During development, we may want to use different connections to test our DAGs. Also, for the same connections we might want different details per environment.

For example, we may start development writing to a local file and after that is working correctly switch the connection to S3 to finish testing. Finally we want to move this to the production S3 bucket in a seamless way.

data_lake workflow
- local -> disk
- dev -> dev S3 bucket
- prod -> production S3 bucket

For this specific purpose there is a file called connections.yml.
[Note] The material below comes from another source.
Simulation summary

Task: estimate the TASK result for rhombohedral calcium iodide (space group R-3m).
Answer: calculated direct gap Eg,dir 5.628 eV

Q: What does DD-RSH-CAM give for monoclinic Cd2BaK2O4 (space group C2/m)?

This is where we will define all our connection details for our project for all environments.

Connections YAML

For example in this project we will write data using a connection called data_lake which has two connection environments, local which writes to a local file and test which writes to S3. It is possible to use them interchangeably since they both implement the same interface: FileSystemHook.

connections.yml:

data_lake:

  local:
    conn_type: local_storage
    extra:
      base_path: /tmp/data_lake/

  test:
    conn_type: s3
    extra:
      bucket: my-typhoon-test-bucket

connections.yml is not versioned

The connections.yml file may contain passwords so it should never be versioned. That is why it's included in the .gitignore file for projects generated with the CLI.

Adding the connection

Following the advice we got from the typhoon status command we will now add the connection to the metadata database. We will add the local data_lake connection with the command:

typhoon connection add --conn-id data_lake --conn-env local
# Check that it was added
typhoon connection ls -l

# add the echo one too for completeness
typhoon connection add --conn-id echo --conn-env local

If we run the status command again we will see that everything is ok in our project now:

typhoon status

Connections types (Hooks)

Typhoon hooks represent the same thing as airlflow hooks, so if you are familiar it's an easy concept. They are the interface to external platforms and databases. You use the connections.yml to choose which hook to use and configure it. You can extend typhoon to connect to new platforms by adding Hooks. It comes with many popular ones already.

Hooks available:

File System - local, S3, GC storage, Ftp
DB API - most DBs can use this, e.g. MySql, MSSQL, Postgres, Redshift
Snowflake specific flavour = SQLAlchemy - most DBs can use this
AWS - AWS Session, DynamoDB
Singer - You can use any singer taps in your DAG as a task. singer can connect to

Any you can add/extend your own, of course.